(Text excerpt begins)

From cd6d75d196b407311bd63eeacda10c8877bb83ba Mon Sep 17 00:00:00 2001
From: PeterBolha <xbolhap@gmail.com>
Date: Mon, 27 May 2024 11:20:47 +0200
Subject: [PATCH] fix(heuristics): heuristics page fixes

---
 README.md                                     |   6 +-
 config_templates/perun.proxygui.yaml          |   4 +-
 perun/proxygui/api/heuristic_api.py           | 110 +++++++++++++-----
 .../proxygui/gui/templates/HeuristicData.html |   4 +-
 perun/proxygui/user_manager.py                |   8 +-
 .../AuthEventLoggingDbModels.py               |  18 ++-
 6 files changed, 100 insertions(+), 50 deletions(-)

diff --git a/README.md b/README.md
index 6eda8a16..ae41a069 100644
--- a/README.md
+++ b/README.md
@@ -136,9 +136,9 @@ Provides information about user authentication events gathered by the AuthEventL
 
 **Method:** `GET`
 
-**Description:** Used for showing gathered information about past athentications of user, and showing statistics based on that data.
+**Description:** Used for showing gathered information about past authentications of user, and showing statistics based on that data.
 
-**Performed MFA:** Gathered logs are checked if MFA was performed while handeling original logging event. Upstream ACRs values are compared to two hardcoded values: `https://refeds.org/profile/mfa` and `http://schemas.microsoft.com/claims/multipleauthn`
+**Performed MFA:** Gathered logs are checked if MFA was performed while handling the original logging event. Upstream ACRs values are compared to two hardcoded values: `https://refeds.org/profile/mfa` and `http://schemas.microsoft.com/claims/multipleauthn`. Database log for local MFA are checked apart from the upstream ACRs.

(Text excerpt ends)

Tasks to complete:
A – List the paths of all the files named in the change summary of the patch on heuristics page fixes, in the order they appear and spelled the way they are there.
B – According to the patch on heuristics page fixes, how many insertions and how many deletions were made across the changed files in total?

(Material shown begins)

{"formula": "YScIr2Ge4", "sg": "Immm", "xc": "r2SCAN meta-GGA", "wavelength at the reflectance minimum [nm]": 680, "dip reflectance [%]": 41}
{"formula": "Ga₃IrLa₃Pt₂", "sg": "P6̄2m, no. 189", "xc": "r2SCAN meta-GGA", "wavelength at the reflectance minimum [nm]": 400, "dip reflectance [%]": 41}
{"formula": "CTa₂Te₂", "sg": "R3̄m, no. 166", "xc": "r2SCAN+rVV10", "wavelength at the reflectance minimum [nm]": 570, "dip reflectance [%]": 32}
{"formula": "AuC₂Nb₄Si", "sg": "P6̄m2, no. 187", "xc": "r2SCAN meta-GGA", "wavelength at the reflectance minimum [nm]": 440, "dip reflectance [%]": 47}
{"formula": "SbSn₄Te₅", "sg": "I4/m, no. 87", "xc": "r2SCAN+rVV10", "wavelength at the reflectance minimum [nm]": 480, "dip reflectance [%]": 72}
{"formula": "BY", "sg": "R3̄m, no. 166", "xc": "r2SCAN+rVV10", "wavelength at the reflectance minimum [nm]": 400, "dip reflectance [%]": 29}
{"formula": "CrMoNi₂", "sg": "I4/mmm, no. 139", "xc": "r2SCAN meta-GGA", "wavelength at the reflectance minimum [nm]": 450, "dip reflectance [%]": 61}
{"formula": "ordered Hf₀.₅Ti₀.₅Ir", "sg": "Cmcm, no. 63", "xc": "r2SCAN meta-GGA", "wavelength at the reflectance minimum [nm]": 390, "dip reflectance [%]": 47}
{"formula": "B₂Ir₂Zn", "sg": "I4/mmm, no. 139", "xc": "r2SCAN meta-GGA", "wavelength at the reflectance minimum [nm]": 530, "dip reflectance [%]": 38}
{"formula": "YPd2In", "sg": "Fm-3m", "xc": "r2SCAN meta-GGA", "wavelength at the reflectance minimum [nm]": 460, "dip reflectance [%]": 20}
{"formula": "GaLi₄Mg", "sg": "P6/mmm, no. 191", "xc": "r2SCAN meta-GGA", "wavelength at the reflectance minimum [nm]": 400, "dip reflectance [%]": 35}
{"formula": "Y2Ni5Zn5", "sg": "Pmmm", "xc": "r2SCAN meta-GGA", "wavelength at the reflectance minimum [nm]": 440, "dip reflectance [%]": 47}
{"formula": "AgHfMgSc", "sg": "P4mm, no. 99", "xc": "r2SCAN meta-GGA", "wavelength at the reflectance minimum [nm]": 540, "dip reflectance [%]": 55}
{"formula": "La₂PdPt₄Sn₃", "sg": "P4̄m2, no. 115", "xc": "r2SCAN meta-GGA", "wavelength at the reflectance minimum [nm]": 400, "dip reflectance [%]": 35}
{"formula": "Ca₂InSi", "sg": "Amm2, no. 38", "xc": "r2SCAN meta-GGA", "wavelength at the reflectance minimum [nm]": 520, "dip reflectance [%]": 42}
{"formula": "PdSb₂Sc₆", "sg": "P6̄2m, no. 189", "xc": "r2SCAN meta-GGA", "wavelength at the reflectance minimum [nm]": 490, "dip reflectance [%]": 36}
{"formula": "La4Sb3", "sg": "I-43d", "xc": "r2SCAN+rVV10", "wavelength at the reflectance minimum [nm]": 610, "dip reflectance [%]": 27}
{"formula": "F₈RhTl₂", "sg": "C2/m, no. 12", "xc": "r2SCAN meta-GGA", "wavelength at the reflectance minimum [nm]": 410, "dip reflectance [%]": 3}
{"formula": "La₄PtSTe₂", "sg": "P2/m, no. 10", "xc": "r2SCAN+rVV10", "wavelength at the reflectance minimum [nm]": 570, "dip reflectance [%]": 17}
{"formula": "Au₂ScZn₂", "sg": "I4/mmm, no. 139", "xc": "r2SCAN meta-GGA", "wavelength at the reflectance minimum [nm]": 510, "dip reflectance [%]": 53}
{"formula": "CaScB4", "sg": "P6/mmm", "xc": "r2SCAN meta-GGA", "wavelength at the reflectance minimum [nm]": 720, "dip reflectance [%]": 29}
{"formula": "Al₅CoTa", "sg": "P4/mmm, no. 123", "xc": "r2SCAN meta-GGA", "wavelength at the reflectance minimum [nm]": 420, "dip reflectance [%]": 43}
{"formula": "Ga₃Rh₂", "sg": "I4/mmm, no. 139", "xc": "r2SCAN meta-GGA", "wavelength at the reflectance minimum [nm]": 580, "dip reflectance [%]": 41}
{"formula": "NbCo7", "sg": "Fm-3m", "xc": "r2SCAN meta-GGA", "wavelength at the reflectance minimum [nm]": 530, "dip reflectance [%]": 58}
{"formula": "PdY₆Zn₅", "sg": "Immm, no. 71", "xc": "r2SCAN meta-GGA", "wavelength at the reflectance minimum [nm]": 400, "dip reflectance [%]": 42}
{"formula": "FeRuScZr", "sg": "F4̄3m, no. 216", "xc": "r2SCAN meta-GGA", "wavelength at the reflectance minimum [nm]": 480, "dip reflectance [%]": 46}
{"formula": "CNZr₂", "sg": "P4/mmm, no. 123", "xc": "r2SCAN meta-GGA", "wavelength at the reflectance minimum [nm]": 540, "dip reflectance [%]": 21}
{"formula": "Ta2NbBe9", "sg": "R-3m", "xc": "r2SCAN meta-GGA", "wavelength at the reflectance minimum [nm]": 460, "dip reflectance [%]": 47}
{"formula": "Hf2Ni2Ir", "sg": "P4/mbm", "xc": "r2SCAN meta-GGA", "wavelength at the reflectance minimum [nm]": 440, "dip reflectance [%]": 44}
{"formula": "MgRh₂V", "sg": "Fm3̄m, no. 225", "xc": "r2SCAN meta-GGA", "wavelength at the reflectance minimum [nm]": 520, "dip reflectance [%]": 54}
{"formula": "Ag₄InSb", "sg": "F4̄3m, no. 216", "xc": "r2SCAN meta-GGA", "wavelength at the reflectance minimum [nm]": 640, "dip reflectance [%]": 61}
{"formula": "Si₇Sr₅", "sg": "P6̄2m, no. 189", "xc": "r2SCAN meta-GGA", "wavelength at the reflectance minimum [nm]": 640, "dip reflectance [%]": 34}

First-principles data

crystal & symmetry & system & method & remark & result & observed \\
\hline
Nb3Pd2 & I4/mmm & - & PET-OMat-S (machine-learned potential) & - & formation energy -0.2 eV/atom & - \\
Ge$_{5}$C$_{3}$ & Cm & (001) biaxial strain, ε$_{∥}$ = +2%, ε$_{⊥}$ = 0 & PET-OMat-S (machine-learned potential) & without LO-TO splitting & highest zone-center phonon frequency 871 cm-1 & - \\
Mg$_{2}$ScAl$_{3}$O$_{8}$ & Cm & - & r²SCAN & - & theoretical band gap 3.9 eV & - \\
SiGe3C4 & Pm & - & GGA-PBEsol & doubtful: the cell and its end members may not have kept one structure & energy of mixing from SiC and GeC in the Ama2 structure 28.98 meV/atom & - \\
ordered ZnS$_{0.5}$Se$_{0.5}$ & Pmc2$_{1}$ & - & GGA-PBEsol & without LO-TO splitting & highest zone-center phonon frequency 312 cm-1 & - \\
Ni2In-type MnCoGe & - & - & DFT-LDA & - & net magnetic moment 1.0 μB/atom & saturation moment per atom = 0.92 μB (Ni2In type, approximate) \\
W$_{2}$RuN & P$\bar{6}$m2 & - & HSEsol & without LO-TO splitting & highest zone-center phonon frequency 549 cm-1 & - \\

(Material shown ends)

Answers by item number:
A –
- README.md
- config_templates/perun.proxygui.yaml
- perun/proxygui/api/heuristic_api.py
- .../proxygui/gui/templates/HeuristicData.html
- perun/proxygui/user_manager.py
- .../AuthEventLoggingDbModels.py

B – 100 insertions and 50 deletions.